Re: [PATCH 3/8] workqueue: Implement BH workqueues to eventually replace tasklets

From: Tejun Heo
Date: Thu Feb 01 2024 - 16:48:29 EST


Hello, Lai.

On Thu, Feb 01, 2024 at 07:02:27PM +0800, Lai Jiangshan wrote:
> On Tue, Jan 30, 2024 at 5:16 PM Tejun Heo <tj@xxxxxxxxxx> wrote:
> > @@ -1184,6 +1211,14 @@ static bool kick_pool(struct worker_pool *pool)
> > if (!need_more_worker(pool) || !worker)
> > return false;
> >
> > + if (pool->flags & POOL_BH) {
> > + if (pool->attrs->nice == HIGHPRI_NICE_LEVEL)
> > + tasklet_hi_schedule(&worker->bh_tasklet);
> > + else
> > + tasklet_schedule(&worker->bh_tasklet);
> > + return true;
> > + }
>
> I think it is more straightforward to call bh_worker_taskletfn[_hi]()
> in tasklet_action() and tasklet_hi_action() rather than add a
> worker->bh_tasklet.
>
> raise_softirq_irqoff() can be used here (kick_pool()) instead.
>
> As the changelog said, once the conversion is complete, tasklet can be
> removed and BH workqueues can directly take over the tasklet softirqs,
> in which case, then, bh_worker_taskletfn[_hi]() can directly take over
> the tasklet_action() and tasklet_hi_action().

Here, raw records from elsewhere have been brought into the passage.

Measured properties

Ag (film, at 650 nm, fresh vacuum-deposited surface) | lab-measured | reflectance 98.3 %
Mg (at 590 nm, mean reflectance) | lab-measured | reflectance 93 %
Al (film, at 400 nm, freshly evaporated mirror coating) | lab-measured | reflectance 92.4 %
Ge (film, wavelengths above 5 um) | lab-measured | reflectance 39 %
Re (at 589 nm, abraded surface) | lab-measured | reflectance 57.6 %
InSb (at 2066 nm) | lab-measured | reflectance 36 %
Ag (at 316 nm) | lab-measured | reflectance 5 %
Al2Mg3 (at 435.5 nm) | lab-measured | reflectance 85 %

Values from experiment

Measurements on TiO2 (P42/mnm, rutile, average value) yield a transverse speed of sound of 5400 m/s.

By experiment, one obtains for LiNbO3 (R3c, congruent composition, polarised along Z, along a) a transverse speed of sound of 4801.2 m/s.

Measurements on Pb (rolled) yield a transverse speed of sound of 700 m/s.

By experiment, one obtains for URu2Si2 (tetragonal, along c) a transverse speed of sound of 3210 m/s.

Measurements on SiO2 (quartz, BC-cut, shear mode, along BC-cut normal) yield a transverse speed of sound of 5000 m/s.

By experiment, one obtains for Tl (P63/mmc, hcp) a transverse speed of sound of 480 m/s.

Measurements on SiO2 (amorphous, fused silica) yield a transverse speed of sound of 3764 m/s.

Measurements on LiNbO3 (quasi-shear wave, about 5 deg from Z axis in Y-Z plane) yield a transverse speed of sound of 3600 m/s.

| formula | Néel temperature [K], experimental |
|---|---|
| NdMnO3 (Pnma, polycrystal, orthorhombic perovskite) | 76 |
| Mg0.1Mn0.9WO4 | 13 |
| (Na0.3Li0.7)2IrO3 | 1.2 |
| Dy0.6Lu0.4Ni2B2C (polycrystal, approximate) | 6 |
| HgCr2O4 (spinel, collinear order) | 5.8 |
| NdMg3 (Fm-3m, BiF3 type, upper of two magnetic transitions) | 6.8 |
| FeOOH (γ) | 77 |
| CrN (lambda peak) | 282 |
| IrRb2Cl6 | 1.9 |
| Nd2S3 (α) | 2.8 |
| Mn0.304Pd0.696 (long-period antiphase-domain superstructure) | 235 |
| Mn0.3Fe0.7Ge (P213, B20, helimagnetic ordering temperature) | 210 |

Hmmm.... maybe. Yeah, that'd also make it a tiny bit cheaper for hot paths.
Lemme see how that looks.

> I think wq->max_active can be forced to be UINT_MAX or ULONG_MAX
> in the max_active management code to avoid a branch here.

Good point. Will update.

> worker_attach_to_pool() and worker_detach_from_pool also access to
> worker->task with kthread_set_per_cpu() and luckily to_kthread()
> checks the NULL pointer for it.
>
> IMO, it is better to avoid calling kthread_set_per_cpu() for bh workers.

Note that BH worker pools are always DISASSOCIATED, so
worker_attach_to_pool() shouldn't call kthread_set_per_cpu(). Also, BH
workers and worker pools are never destroyed, so worker_detach_from_pool()
shouldn't be called either. I'll add WARN_ONs to clarify.

> > @@ -5605,7 +5731,12 @@ static void pr_cont_pool_info(struct worker_pool *pool)
> > pr_cont(" cpus=%*pbl", nr_cpumask_bits, pool->attrs->cpumask);
> > if (pool->node != NUMA_NO_NODE)
> > pr_cont(" node=%d", pool->node);
> > - pr_cont(" flags=0x%x nice=%d", pool->flags, pool->attrs->nice);
> > + pr_cont(" flags=0x%x", pool->flags);
> > + if (pool->flags & POOL_BH)
> > + pr_cont(" bh%s",
> > + pool->attrs->nice == HIGHPRI_NICE_LEVEL ? "-hi" : "");
> > + else
> > + pr_cont(" nice=%d", pool->attrs->nice);
>
> There are also some "worker->task" in show_pwq(), show_one_worker_pool(),
> and show_cpu_pool_hog() needing taking care of.

Ah, right, I'll hunt them down.

Thanks.

--
tejun